> _TASK REQUIREMENTS_:
Your response should reproduce every line of the entries that contains the word "Theory".

※ ※ ※

Simulation summary

Compound & Space group & Case & Theory & Result & measured \\
\hline
LaTaSi3 & P63/mmc & - & r²SCAN & a-axis length 6.210 Å; c-axis lattice parameter 5.804 Å; density ρ 6.923 g/cm³; average nearest-neighbor distance ⟨d_NN⟩ 2.600 Å & - \\
Ag2InAlS2Se2 & P1 & - & HSE06 & a-axis length 5.958 Å; b lattice parameter 5.961 Å; c-axis lattice parameter 6.929 Å; density ρ 4.869 g/cm³; average nearest-neighbor distance ⟨d_NN⟩ 2.401 Å & - \\
Cd2ZnSe2Te & Imm2 & - & HSE06 & a-axis length 4.317 Å; b lattice parameter 4.352 Å; c-axis lattice parameter 18.49 Å; density ρ 5.504 g/cm³; average nearest-neighbor distance ⟨d_NN⟩ 2.615 Å; average nearest-neighbor distance around Se (CN = 4) 2.629 Å & - \\
InAl3N2As2 & P3m1 & - & r²SCAN & a-axis length 3.663 Å; c-axis lattice parameter 12.07 Å; density ρ 4.423 g/cm³; average nearest-neighbor distance ⟨d_NN⟩ 2.163 Å; shortest As–X distance (X in the first shell) 2.343 Å; maximum first-shell bond length around arsenic 2.439 Å & - \\
AuIrS2 & R-3m & - & HSE06 & a-axis length 3.591 Å; c-axis lattice parameter 20.67 Å; density ρ 9.784 g/cm³; average nearest-neighbor distance ⟨d_NN⟩ 2.319 Å & - \\
B5N2P2As & I-4m2 & - & HSE06 & a-axis length 2.989 Å; c-axis lattice parameter 21.26 Å; density ρ 3.827 g/cm³; average nearest-neighbor distance ⟨d_NN⟩ 1.793 Å; shortest As–X distance (X in the first shell) 1.975 Å; maximum first-shell bond length around arsenic 1.975 Å & - \\
In2AlSb3 & P3m1 & - & r²SCAN & a-axis length 4.544 Å; c-axis lattice parameter 11.14 Å; density ρ 5.184 g/cm³; average nearest-neighbor distance ⟨d_NN⟩ 2.751 Å & - \\
Ba3SrHf4O12 & Amm2 & biaxially strained by +3.6% in the (001) plane & PBEsol & a-axis length 8.547 Å; b lattice parameter 8.550 Å; c-axis lattice parameter 8.148 Å; density ρ 7.839 g/cm³; average nearest-neighbor distance ⟨d_NN⟩ 2.243 Å; shortest O–X distance (X in the first shell) 2.044 Å & - \\
NaH3N3C3O3Cl & R3m & - & r²SCAN & a-axis length 8.060 Å; c-axis lattice parameter 10.05 Å; density ρ 1.651 g/cm³; average nearest-neighbor distance ⟨d_NN⟩ 1.283 Å; shortest N–X distance (X in the first shell) 1.028 Å; maximum first-shell bond length around nitrogen 1.028 Å & - \\
ScZrRu2 & I4/mmm & - & r²SCAN & a-axis length 4.561 Å; c-axis lattice parameter 6.442 Å; density ρ 8.385 g/cm³; average nearest-neighbor distance ⟨d_NN⟩ 2.792 Å; average nearest-neighbor distance around Zr (CN = 8) 2.792 Å & - \\
Ba2ScO3F & P4/nmm & -2.4% uniaxial strain along [001] & HSE06 & a-axis length 4.160 Å; c-axis lattice parameter 13.37 Å; density ρ 5.548 g/cm³; average nearest-neighbor distance ⟨d_NN⟩ 2.262 Å; shortest O–X distance (X in the first shell) 1.977 Å; maximum first-shell bond length around oxygen 2.098 Å & - \\
Zr3S2Se4 & R3 & uniaxial strain ∥ [0001]: +1% & r²SCAN+D3(BJ) & a-axis length 6.485 Å; c-axis lattice parameter 18.43 Å; density ρ 4.849 g/cm³; average nearest-neighbor distance ⟨d_NN⟩ 2.617 Å; shortest Se–X distance (X in the first shell) 2.688 Å; maximum first-shell bond length around selenium 2.696 Å & - \\
GaAlInB2N5 & Cm & biaxially strained by -0.8% in the (001) plane & r²SCAN & a-axis length 15.36 Å; b lattice parameter 2.924 Å; c-axis lattice parameter 4.323 Å; density ρ 5.393 g/cm³; average nearest-neighbor distance ⟨d_NN⟩ 1.707 Å; shortest Al–X distance (X in the first shell) 1.860 Å & - \\
Pt3S2Se2Te2 & P3m1 & - & r²SCAN+D3(BJ) & a-axis length 3.783 Å; c-axis lattice parameter 15.41 Å; density ρ 9.235 g/cm³; average nearest-neighbor distance ⟨d_NN⟩ 2.526 Å & - \\
SnSiGe2 & P-4m2 & - & r²SCAN & a-axis length 4.110 Å; c-axis lattice parameter 5.856 Å; density ρ 4.902 g/cm³; average nearest-neighbor distance ⟨d_NN⟩ 2.485 Å; shortest Si–X distance (X in the first shell) 2.444 Å; maximum first-shell bond length around silicon 2.444 Å & - \\
HfSe2 (hafnium(IV) selenide) & R-3m & - & r²SCAN+D3(BJ) & a-axis length 3.746 Å; c-axis lattice parameter 19.02 Å; density ρ 7.248 g/cm³; average nearest-neighbor distance ⟨d_NN⟩ 2.663 Å; shortest Hf–X distance (X in the first shell) 2.663 Å; maximum first-shell bond length around hafnium 2.663 Å & HfSe2 (P-3m1): density = 7.46 g/cm³ \\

Within HSE06 on r2SCAN geometries, an O atom (bonded to 3 In; 3.10 Å from the defect) at an O vacancy (charge +2; the missing O was bonded to 4 In; nearest metals In at 2.1 Å, In at 2.2 Å, In at 2.3 Å, In at 2.7 Å and In at 3.5 Å) in amorphous In2O3 (remark: such values missed their lab check; a learned potential made the glass; the structure isn't a minimum in HSE06; includes a lasting rearrangement of the glass) is found to have an electric quadrupole coupling constant C_Q of the O-17 nucleus of 5.20 MHz.
The reaction O-H* + HfI4 → O-HfI3* + HI on a-TiO$_{2}$ slab with 4.1 surface OH per nm² (cell footprint 1.46 nm²) was studied in rev-vdW-DF2//r2SCAN+rVV10 (remark: r2SCAN+rVV10 missed its lab check on barriers; one patch of a glass that a learned potential made), where its activation energy from the adsorbed state equals 0.55 eV and its E$_{TS}$ − E(separated reactants) equals -1.29 eV.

DFT results

With PBEsol, we obtain for FePt2Ni9 (space group Cmmm) a computed band gap E_g of 0.0 eV.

First-principles data

Within HSE06, In5Ti2Zr(1 0 0) surface (space group I4/mmm) (10.6 Å thick) (remark: doubtful: it includes the strain energy of another functional's geometry) is found to have a surface energy of 1.3 J/m². The point defect V_Cu[0] (site 2 of 2) in Cu3Pt2 (space group C2/m) (30-atom cell, Cu-rich growth conditions) was studied in r2SCAN, where its formation energy equals 1.3 eV.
compound & system & functional & remark & core-level Cu 2p3/2 binding energy (from the Fermi level, calibrated to one measured line) [eV] & core-level Cu 2p3/2 binding-energy shift (relative to the substrate's own line) [eV] \\
\hline
bare Cu(111) surface & surface Cu atom (bonded to 9 Cu, and to Cl and Ta of the adsorbate; 0.1 Å above the adsorbate-free surface's top heavy atom) beside intact adsorbed TaCl5, coverage 1.14 per nm² & PBEsol ΔSCF on r2SCAN+rVV10 geometries & its lab check passed, but had no case like this & 932.79 & -0.02 \\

Within PBEsol ΔSCF on HSE06 geometries, a Si atom (bonded to 4 C at 1.79 to 1.92 Å; 1.8 Å from the defect's centre; 1.4 Å into the 4H-SiC from the interface at the C face (000-1) of 4H-SiC) at a C dangling bond (backed by three Si) (charge -1; 0.8 Å into the 4H-SiC from the interface at the C face (000-1) of 4H-SiC) in a stack of SiO2 on 4H-SiC(0001) and (000-1) (remark: atoms' shifts narrowly missed their lab check; one small model of the interface; the frozen core made Si's shifts 12% too large in test molecules) is found to have a core-level Si 2p binding-energy shift (relative to the same atom without the defect) of -0.92 eV, an initial-state part of the Si 2p shift (relative to the same atom without the defect) of -0.88 eV and a final-state (screening) part of the Si 2p shift (relative to the same atom without the defect) of -0.04 eV.
Within RPBE, a 4-atom Co cluster on Ir(111) (unreacted with the surface) (remark: the same calculation in r2SCAN+rVV10 missed its lab check) is found to have an energy of the heaped or upright form less the flat-lying form of 0.62 eV.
Crystal; Symmetry; Case; Theory; Result
GaN; F-43m, No. 216; N-site Te at the (111) ISF, q = +1; r²SCAN; "net atomic charge of Te from Bader analysis, site nearest the fault plane -0.67 e; d_min(Te–X) at the site nearest the fault plane, X = any neighboring atom 2.425 Å; Bader charge on Te in the bulk-like region far from the fault -0.65 e; shortest interatomic distance to Te at a site far from the fault 2.418 Å"
SiC; P63mc, No. 186; substitutional Te on the Si site at the (4,1) stacking fault on the (0001) plane, polytype 4H, Zhdanov numbers along the outward normal of the Si face, net charge 0; r2SCAN (VASP); "net atomic charge of Te from Bader analysis, site nearest the fault plane 1.2 e; closest tellurium–carbon contact at the position nearest the plane of the fault 2.078 Å; off-site shift Δr(Te) at the site closest to the fault 0.33 Å; Bader charge on Te in the bulk-like region far from the fault 1.1 e; shortest Te–C bond length far from the fault 2.094 Å; Te off-site displacement (far from the fault plane) 0.36 Å"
Computed values

MgCuHfO4 (space group Imma) by DFT (r2SCAN) => density of states within about 0.4 eV of the Fermi level 0.125 states/eV per atom, spin polarisation near the Fermi level -92.11 %, largest spin moment on one atom 0.705 μB
CrCl3, isolated sheet by DFT (r2SCAN) => calculated band gap 2.5 eV
Ta2NbAl2, (100)-oriented film, ~14 Å thick, indexed on the ordered crystal's axes by DFT (r2SCAN) => density of states within about 0.2 eV of the Fermi level 0.577 states/eV per atom
NbP4 (space group C2/c, No. 15) by DFT (r2SCAN) => volume 17 Å³ per atom
MoAl2 (space group Cmcm), (001) surface, 7.3 Å film by hybrid DFT (HSE06) (remark: doubtful: it includes the strain energy of another functional's geometry) => surface energy 2.5 J/m²
Ta2O5 (space group Pmmn, No. 59) by PBEsol+U => calculated widest gap near the Fermi level 2.390 eV, calculated gap between filled and empty levels 2.390 eV; vs experiment: Ta2O5 (Amm2): band gap = 4.0 eV (powder, diffuse reflectance)
Ta2VN3 (space group P-6m2, No. 187), neutral boron at an interstitial site (B(i)), periodic cell with 24 atoms by PBEsol+DMFT => largest lasting moment of a d shell in the paramagnet 0.156 μB, largest instantaneous moment of a d shell 1.698 μB
Y4AsPSe2 (space group P2/m, No. 10), neutral vacancy on the phosphorus sublattice (V(P)), periodic cell with 32 atoms by DFT (r2SCAN) => density of states within about 0.4 eV of the Fermi level 0.374 states/eV per atom
HfCuGe2(101) (space group P4/nmm, No. 129), 3.5 Å thick by r²SCAN+SOC => density of states within about 0.2 eV of the Fermi level 0.513 states/eV per atom
PtPd4MgGe (space group P4/mmm) by DFT (r2SCAN) => lattice constant a 3.984 Å, lattice constant c 6.961 Å, density 10.79 g/cm³, mean distance to the nearest neighbour 2.582 Å, mean distance from Mg to its 12 nearest neighbours 2.815 Å
CrCoPt2 (space group P4/mmm), neutral Pt-on-Cr antisite, 32-atom cell by DFT-PBEsol (remark: doubtful) => mean outward shift of the defect site's first shell of neighbours 0.042 Å, largest shift of a host atom 0.059 Å
Pd3Au3Ag3In4Sn2 (space group R3, No. 146) by hybrid DFT (HSE06) => calculated band gap 0.0 eV
CaLa2As2 (space group P4/mbm) by hybrid DFT (HSE06) (remark: doubtful: it includes the strain energy of another functional's geometry) => formation energy -1.4 eV per atom
TiO2-II (space group Pbcn), (110) surface, 3.5 Å film by vdW-DF-C09 (remark: doubtful: it includes the strain energy of another functional's geometry) => surface energy 1.1 J/m²; vs experiment: TiO2 (rutile, P42/mnm): mean surface energy = 2.2 J/m² (surface enthalpy)
Ba2SrAu3O6 (space group C2/m) by DFT (r2SCAN) => formation energy -1.5 eV per atom
InAlGaN3 (space group Pmn2_1, No. 31) by PBE0 => calculated band gap 2.9 eV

※ ※ ※

> _WRITTEN SOLUTION_:
Compound & Space group & Case & Theory & Result & measured \\
Crystal; Symmetry; Case; Theory; Result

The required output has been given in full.